Using the passage on Monroe as governor and diplomat, answer these questions, marking the answers 1., 2. and 3., one per line.
1. What years did Monroe's first term as governor of Virginia cover?
2. Whom was Monroe sent to France to assist in negotiating the Louisiana Purchase?
3. In what month and year did Monroe and the British sign a renewal of the Jay Treaty?

## Exercise passage

----------

Governor of Virginia and Diplomat
Out of office, Monroe returned to practicing law in Virginia until elected governor there as a Republican, his first term serving from 1799 to 1802. He was reelected Virginia's governor four times.  He called out the state militia to suppress Gabriel's Rebellion. Gabriel and 26 other enslaved people who participated were all hanged for treason.
President Jefferson sent Monroe to France to assist Robert R. Livingston to negotiate the Louisiana Purchase. Monroe was then appointed Minister to the Court of St. James (Britain) from 1803 to 1807. In 1806 he negotiated a treaty with Britain, known as the Monroe–Pinkney Treaty. It would extend the Jay Treaty of 1794 which had expired after ten years; Jefferson had fought the Jay Treaty intensely in 1794–95 because he felt it would allow the British to subvert American republicanism. The treaty had produced ten years of peace and highly lucrative trade for American merchants, but Jefferson was still hostile. When Monroe and the British signed a renewal in December 1806, Jefferson decided to reject it, and not submit it to the Senate. Although the new treaty called for ten more years of trade between the U.S. and the British Empire, and gave American merchants certain guarantees that would have been good for business, Jefferson refused to give up the potential weapon of commercial warfare against Britain and was unhappy that it did not end the hated British practice of impressment of American sailors. Jefferson did not attempt to obtain another treaty, and as a result, the two nations moved from peace toward the War of 1812.

----------

## Input data
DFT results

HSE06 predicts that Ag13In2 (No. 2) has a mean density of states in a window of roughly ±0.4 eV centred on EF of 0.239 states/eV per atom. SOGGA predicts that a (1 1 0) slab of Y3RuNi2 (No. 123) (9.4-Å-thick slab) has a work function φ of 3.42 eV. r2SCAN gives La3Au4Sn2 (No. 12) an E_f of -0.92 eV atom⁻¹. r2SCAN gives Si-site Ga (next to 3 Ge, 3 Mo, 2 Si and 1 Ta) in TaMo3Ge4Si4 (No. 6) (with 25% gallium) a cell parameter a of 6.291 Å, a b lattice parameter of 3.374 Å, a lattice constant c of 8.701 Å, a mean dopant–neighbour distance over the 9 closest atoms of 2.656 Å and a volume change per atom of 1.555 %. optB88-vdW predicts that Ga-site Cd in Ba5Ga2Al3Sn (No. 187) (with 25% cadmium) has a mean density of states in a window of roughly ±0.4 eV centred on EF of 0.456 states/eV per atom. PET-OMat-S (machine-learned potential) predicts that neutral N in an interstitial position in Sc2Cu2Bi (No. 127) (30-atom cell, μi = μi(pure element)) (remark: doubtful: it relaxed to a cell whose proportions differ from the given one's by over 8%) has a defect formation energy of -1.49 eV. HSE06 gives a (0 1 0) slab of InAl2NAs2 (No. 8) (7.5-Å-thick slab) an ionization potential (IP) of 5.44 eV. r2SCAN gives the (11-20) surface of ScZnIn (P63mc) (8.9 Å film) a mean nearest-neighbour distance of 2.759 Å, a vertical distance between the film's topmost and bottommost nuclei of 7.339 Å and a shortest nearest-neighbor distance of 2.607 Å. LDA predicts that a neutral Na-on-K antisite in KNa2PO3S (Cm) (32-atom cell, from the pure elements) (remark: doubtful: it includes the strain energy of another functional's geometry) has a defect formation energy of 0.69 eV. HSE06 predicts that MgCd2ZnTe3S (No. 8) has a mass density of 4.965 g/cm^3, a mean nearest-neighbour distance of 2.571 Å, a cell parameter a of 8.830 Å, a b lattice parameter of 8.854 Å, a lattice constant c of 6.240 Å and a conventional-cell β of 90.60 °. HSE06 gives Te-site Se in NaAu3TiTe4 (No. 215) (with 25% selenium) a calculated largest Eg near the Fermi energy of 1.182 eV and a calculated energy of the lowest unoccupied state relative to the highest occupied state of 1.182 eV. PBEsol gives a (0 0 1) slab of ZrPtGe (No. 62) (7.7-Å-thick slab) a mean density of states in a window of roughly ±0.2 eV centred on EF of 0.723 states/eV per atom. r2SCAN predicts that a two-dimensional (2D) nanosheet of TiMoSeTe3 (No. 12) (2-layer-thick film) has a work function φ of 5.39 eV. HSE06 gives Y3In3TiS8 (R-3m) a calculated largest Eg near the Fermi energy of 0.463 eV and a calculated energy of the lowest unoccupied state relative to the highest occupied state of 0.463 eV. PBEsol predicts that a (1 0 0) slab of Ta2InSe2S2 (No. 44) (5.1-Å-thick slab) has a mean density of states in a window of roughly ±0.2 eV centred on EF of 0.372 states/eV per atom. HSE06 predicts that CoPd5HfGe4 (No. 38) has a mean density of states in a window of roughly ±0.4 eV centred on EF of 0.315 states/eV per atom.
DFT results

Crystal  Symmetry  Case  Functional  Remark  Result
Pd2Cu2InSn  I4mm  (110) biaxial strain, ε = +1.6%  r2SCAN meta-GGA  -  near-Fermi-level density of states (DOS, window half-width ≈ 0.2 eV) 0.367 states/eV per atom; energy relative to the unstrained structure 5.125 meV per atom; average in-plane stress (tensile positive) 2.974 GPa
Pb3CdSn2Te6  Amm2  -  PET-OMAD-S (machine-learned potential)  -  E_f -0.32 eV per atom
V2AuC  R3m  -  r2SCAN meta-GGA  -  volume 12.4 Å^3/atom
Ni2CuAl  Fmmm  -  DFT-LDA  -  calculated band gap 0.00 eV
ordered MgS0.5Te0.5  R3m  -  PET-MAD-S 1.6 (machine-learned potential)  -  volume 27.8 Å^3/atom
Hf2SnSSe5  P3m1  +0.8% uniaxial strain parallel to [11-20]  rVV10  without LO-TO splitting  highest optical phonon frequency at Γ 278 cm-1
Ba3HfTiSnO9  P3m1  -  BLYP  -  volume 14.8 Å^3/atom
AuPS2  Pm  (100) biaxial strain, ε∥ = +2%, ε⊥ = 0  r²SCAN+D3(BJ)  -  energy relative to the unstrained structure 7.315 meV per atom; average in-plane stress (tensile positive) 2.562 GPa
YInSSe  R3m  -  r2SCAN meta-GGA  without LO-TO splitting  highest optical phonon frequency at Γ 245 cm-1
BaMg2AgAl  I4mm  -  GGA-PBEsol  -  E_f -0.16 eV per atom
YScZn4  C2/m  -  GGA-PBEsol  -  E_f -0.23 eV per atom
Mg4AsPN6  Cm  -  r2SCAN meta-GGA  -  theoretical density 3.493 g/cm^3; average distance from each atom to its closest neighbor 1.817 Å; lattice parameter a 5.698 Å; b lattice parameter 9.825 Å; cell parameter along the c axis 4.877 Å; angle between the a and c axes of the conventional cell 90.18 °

----------

## Answer to the problem
1. 1799 to 1802
2. Robert R. Livingston
3. December 1806